====== Document section ======

At the C&EN booth, I asked those who said they read C&EN, “How are we doing?” The answers varied from good to great. “I joined the American Chemical Society to get C&EN,” offered one visitor.

James Bellows, an engineer at Siemens Energy, in Orlando, came by especially to thank C&EN for being his “lifeline to the chemistry world.” Bellows works in the steam turbine department at Siemens’ energy sector headquarters for the Americas. His job is to keep impurities in the steam at only 4 x 10-7 M to avoid corrosion. Above approximately 10 parts per quadrillion, he says, salts can deposit on the turbines, leading to corrosion. But a few parts per billion is a practical, effective limit; at higher concentrations, salts and oxides can become thick deposits on the turbine, causing capacity to drop. “A 2% capacity loss gets people very excited,” he said, because downtime from his turbines can cost up to $250,000 to $1 million per day.

Bellows is the lone chemist among hundreds of mechanical and electrical engineers at his location. “I think about chemistry in everything,” he said, and C&EN “keeps me up-to-date.” For topics familiar to Bellows, he said, C&EN “has it right. That gives me confidence that all the reporting is good quality.” Thanks for the feedback, Jim.

======

Using the text about visitors to the C&EN booth, answer these three questions.
1. Why did one visitor join the American Chemical Society?
2. In which department at Siemens' energy sector headquarters for the Americas does James Bellows work?
3. What kinds of engineers surround Bellows, the lone chemist at his location?

====== Material supplied ======

Relaxed structures: P63/mmc Ta4AlC3(0001) on P63/mmc WS2(0001)

7 cells of Ta4AlC3(0001) on 7 of WS2(0001), with [4-510] along [5-4-10]; the film is strained by +1.6% and +1.6% in the plane and −1.3% along its normal. The learned potential PET-MAD placed the film on the substrate, for up to three pairs of terminations. DFT then relaxed up to 6 Å on each side of the interface, with the rest of the substrate held and the rest of the film rigid, and the same atoms of each slab alone.

The interface (7 Al, 21 C, 56 S, 28 Ta and 28 W atoms), relaxed in r2SCAN+rVV10:
140
Lattice="-1.5837 8.2292 0 -6.3348 -5.4861 0 0 0 48" pbc="T T F"
S -6.334 -1.83 7.17
S -3.166 -1.83 7.17
S -4.75 0.913 7.17
S -1.583 0.913 7.17
S -6.334 3.656 7.17
S -3.166 3.656 7.17
S -1.583 6.4 7.17
W -6.335 -3.659 8.732
W -4.752 -0.916 8.732
W -1.584 -0.916 8.732
W -6.335 1.827 8.732
W -3.168 1.827 8.732
W -4.752 4.57 8.732
W -1.584 4.57 8.732
S -6.335 -1.829 10.294
S -3.167 -1.829 10.294
S -4.751 0.914 10.294
S -1.584 0.914 10.294
S -6.335 3.657 10.294
S -3.167 3.657 10.294
S -1.584 6.4 10.294
S -6.335 -3.657 13.347
S -4.751 -0.914 13.347
S -1.584 -0.914 13.347
S -6.335 1.829 13.347
S -3.167 1.829 13.347
S -4.751 4.572 13.347
S -1.584 4.572 13.347
W -6.335 -1.829 14.909
W -3.167 -1.829 14.909
W -4.751 0.914 14.909
W -1.584 0.914 14.909
W -6.335 3.657 14.909
W -3.167 3.657 14.909
W -1.584 6.401 14.909
S -6.335 -3.657 16.47
S -4.751 -0.914 16.47
S -1.584 -0.914 16.47
S -6.335 1.829 16.47
S -3.167 1.829 16.47
S -4.751 4.572 16.47
S -1.584 4.572 16.47
S -6.335 -1.829 19.556
S -3.167 -1.829 19.556
S -4.751 0.914 19.556
S -1.584 0.914 19.556
S -6.335 3.657 19.556
S -3.167 3.657 19.556
S -1.584 6.401 19.556
W -6.335 -3.657 21.118
W -4.751 -0.914 21.118
W -1.584 -0.914 21.118
W -6.335 1.829 21.118
W -3.167 1.829 21.118
W -4.751 4.572 21.118
W -1.584 4.572 21.118
S -6.335 -1.829 22.68
S -3.167 -1.829 22.68
S -4.751 0.914 22.68
S -1.584 0.914 22.68
S -6.335 3.657 22.68
S -3.167 3.657 22.68
S -1.584 6.401 22.68
S -3.16 1.815 25.722
S -6.327 -3.689 25.769
S -4.772 -0.927 25.774
S -4.735 4.577 25.777
S -1.524 -0.935 25.864
S -6.367 1.769 25.859
S -1.605 4.616 25.866
W -6.358 -1.879 27.339
W -3.184 -1.803 27.34
W -4.695 0.912 27.33
W -1.61 0.941 27.337
W -6.3 3.645 27.336
W -3.181 3.591 27.337
W -1.583 6.392 27.525
S -6.301 -3.703 28.915
S -4.8 -0.934 28.909
S -4.739 4.606 28.908
S -1.698 -0.843 29.041
S -3.167 1.813 29.005
S -6.192 1.875 29.023
S -1.597 4.416 29.024
Ta -2.448 0.093 31.324
Ta -5.056 2.086 31.322
Ta -2.016 3.353 31.325
Ta -1.593 6.408 31.338
Ta -5.931 -4.123 31.371
Ta -5.376 -1.025 31.368
Ta -4.551 5.17 31.37
C -3.17 1.846 32.414
C -6.568 -2.435 32.507
C -3.593 -1.303 32.503
C -0.676 -0.128 32.51
C -6.121 0.663 32.511
C -5.682 3.782 32.507
C -2.715 4.993 32.517
Ta -4.75 -2.727 33.772
Ta -1.809 -1.552 33.775
Ta -4.293 0.414 33.763
Ta -1.362 1.577 33.763
Ta -6.786 2.367 33.776
Ta -3.836 3.532 33.764
Ta -0.907 4.716 33.777
C -5.889 -4.166 35.101
C -5.43 -1.027 35.1
C -2.494 0.144 35.096
C -4.979 2.106 35.095
C -2.037 3.278 35.095
C -4.528 5.232 35.099
C -1.587 6.414 35.103
Ta -6.561 -2.465 36.404
Ta -3.62 -1.289 36.404
Ta -0.679 -0.114 36.404
Ta -6.109 0.67 36.404
Ta -3.168 1.846 36.404
Ta -5.656 3.805 36.404
Ta -2.715 4.98 36.404
C -4.753 -2.727 37.679
C -1.812 -1.551 37.679
C -7.242 -0.767 37.679
C -4.301 0.408 37.679
C -1.359 1.584 37.679
C -6.789 2.368 37.679
C -3.848 3.543 37.679
Ta -5.887 -4.164 38.845
Ta -5.434 -1.029 38.845
Ta -2.493 0.147 38.845
Ta -4.982 2.106 38.845
Ta -2.041 3.281 38.845
Ta -4.529 5.241 38.845
Ta -1.588 6.416 38.845
Al -6.557 -2.459 41.015
Al -3.615 -1.283 41.015
Al -0.674 -0.108 41.015
Al -6.104 0.676 41.015
Al -3.163 1.852 41.015
Al -5.652 3.811 41.015
Al -2.711 4.987 41.015

The strained slab of P63/mmc Ta4AlC3(0001) alone (7 Al, 21 C and 28 Ta atoms), relaxed in r2SCAN+rVV10:
56
Lattice="-1.5837 8.2292 0 -6.3348 -5.4861 0 0 0 23.04" pbc="T T F"
Ta -5.878 -4.218 6.683
Ta -5.426 -1.083 6.683
Ta -2.484 0.093 6.683
Ta -4.973 2.052 6.683
Ta -2.032 3.228 6.683
Ta -4.521 5.187 6.683
Ta -1.579 6.363 6.683
C -6.556 -2.513 7.823
C -3.615 -1.337 7.823
C -0.674 -0.162 7.823
C -6.104 0.622 7.823
C -3.163 1.798 7.823
C -5.651 3.757 7.823
C -2.71 4.933 7.823
Ta -4.744 -2.774 9.111
Ta -7.232 -0.815 9.111
Ta -4.291 0.361 9.111
Ta -1.35 1.537 9.111
Ta -6.78 2.32 9.111
Ta -3.839 3.496 9.111
Ta -3.386 6.631 9.111
C -5.88 -4.205 10.439
C -5.428 -1.07 10.438
C -2.487 0.105 10.439
C -4.976 2.065 10.439
C -2.034 3.24 10.439
C -4.523 5.2 10.439
C -1.582 6.375 10.439
Ta -6.556 -2.499 11.74
Ta -3.615 -1.324 11.74
Ta -0.674 -0.148 11.74
Ta -6.104 0.636 11.74
Ta -3.163 1.811 11.74
Ta -5.651 3.77 11.74
Ta -2.71 4.946 11.74
C -4.748 -2.761 13.014
C -4.296 0.374 13.014
C -1.354 1.55 13.014
C -6.784 2.333 13.014
C -3.843 3.509 13.014
C -0.902 4.685 13.014
C -3.391 6.644 13.014
Ta -5.882 -4.198 14.18
Ta -5.43 -1.063 14.18
Ta -2.488 0.112 14.18
Ta -4.977 2.072 14.18
Ta -2.036 3.247 14.18
Ta -4.524 5.207 14.18
Ta -1.583 6.382 14.18
Al -6.552 -2.493 16.35
Al -3.611 -1.318 16.35
Al -0.669 -0.142 16.35
Al -6.099 0.642 16.35
Al -3.158 1.817 16.35
Al -5.647 3.777 16.35
Al -2.706 4.952 16.35

The interface (7 Al, 21 C, 56 S, 28 Ta and 28 W atoms), relaxed in r2SCAN+rVV10:
140
Lattice="-1.5837 8.2292 0 -6.3348 -5.4861 0 0 0 48" pbc="T T F"
S -6.334 -1.83 7.197
S -3.166 -1.83 7.197
S -4.75 0.913 7.197
S -1.583 0.913 7.197
S -6.334 3.656 7.197
S -3.166 3.656 7.197
S -1.583 6.4 7.197
W -6.335 -3.659 8.758
W -4.752 -0.916 8.758
W -1.584 -0.916 8.758
W -6.335 1.827 8.758
W -3.168 1.827 8.758
W -4.752 4.57 8.758
W -1.584 4.57 8.758
S -6.335 -1.829 10.321
S -3.167 -1.829 10.321
S -4.751 0.914 10.321
S -1.584 0.914 10.321
S -6.335 3.657 10.321
S -3.167 3.657 10.321
S -1.584 6.4 10.321
S -6.335 -3.657 13.373
S -4.751 -0.914 13.373
S -1.584 -0.914 13.373
S -6.335 1.829 13.373
S -3.167 1.829 13.373
S -4.751 4.572 13.373
S -1.584 4.572 13.373
W -6.335 -1.829 14.935
W -3.167 -1.829 14.935
W -4.751 0.914 14.935
W -1.584 0.914 14.935
W -6.335 3.657 14.935
W -3.167 3.657 14.935
W -1.584 6.401 14.935
S -6.335 -3.657 16.497
S -4.751 -0.914 16.497
S -1.584 -0.914 16.497
S -6.335 1.829 16.497
S -3.167 1.829 16.497
S -4.751 4.572 16.497
S -1.584 4.572 16.497
S -6.335 -1.829 19.583
S -3.167 -1.829 19.583
S -4.751 0.914 19.583
S -1.584 0.914 19.583
S -6.335 3.657 19.583
S -3.167 3.657 19.583
S -1.584 6.401 19.583
W -6.335 -3.657 21.145
W -4.751 -0.914 21.145
W -1.584 -0.914 21.145
W -6.335 1.829 21.145
W -3.167 1.829 21.145
W -4.751 4.572 21.145
W -1.584 4.572 21.145
S -6.335 -1.829 22.707
S -3.167 -1.829 22.707
S -4.751 0.914 22.707
S -1.584 0.914 22.707
S -6.335 3.657 22.707
S -3.167 3.657 22.707
S -1.584 6.401 22.707
S -6.349 -3.713 25.804
S -4.772 -0.952 25.818
S -1.598 -0.944 25.811
S -6.382 1.777 25.815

======

Result below ->
1. To get C&EN.
2. The steam turbine department.
3. Mechanical and electrical engineers.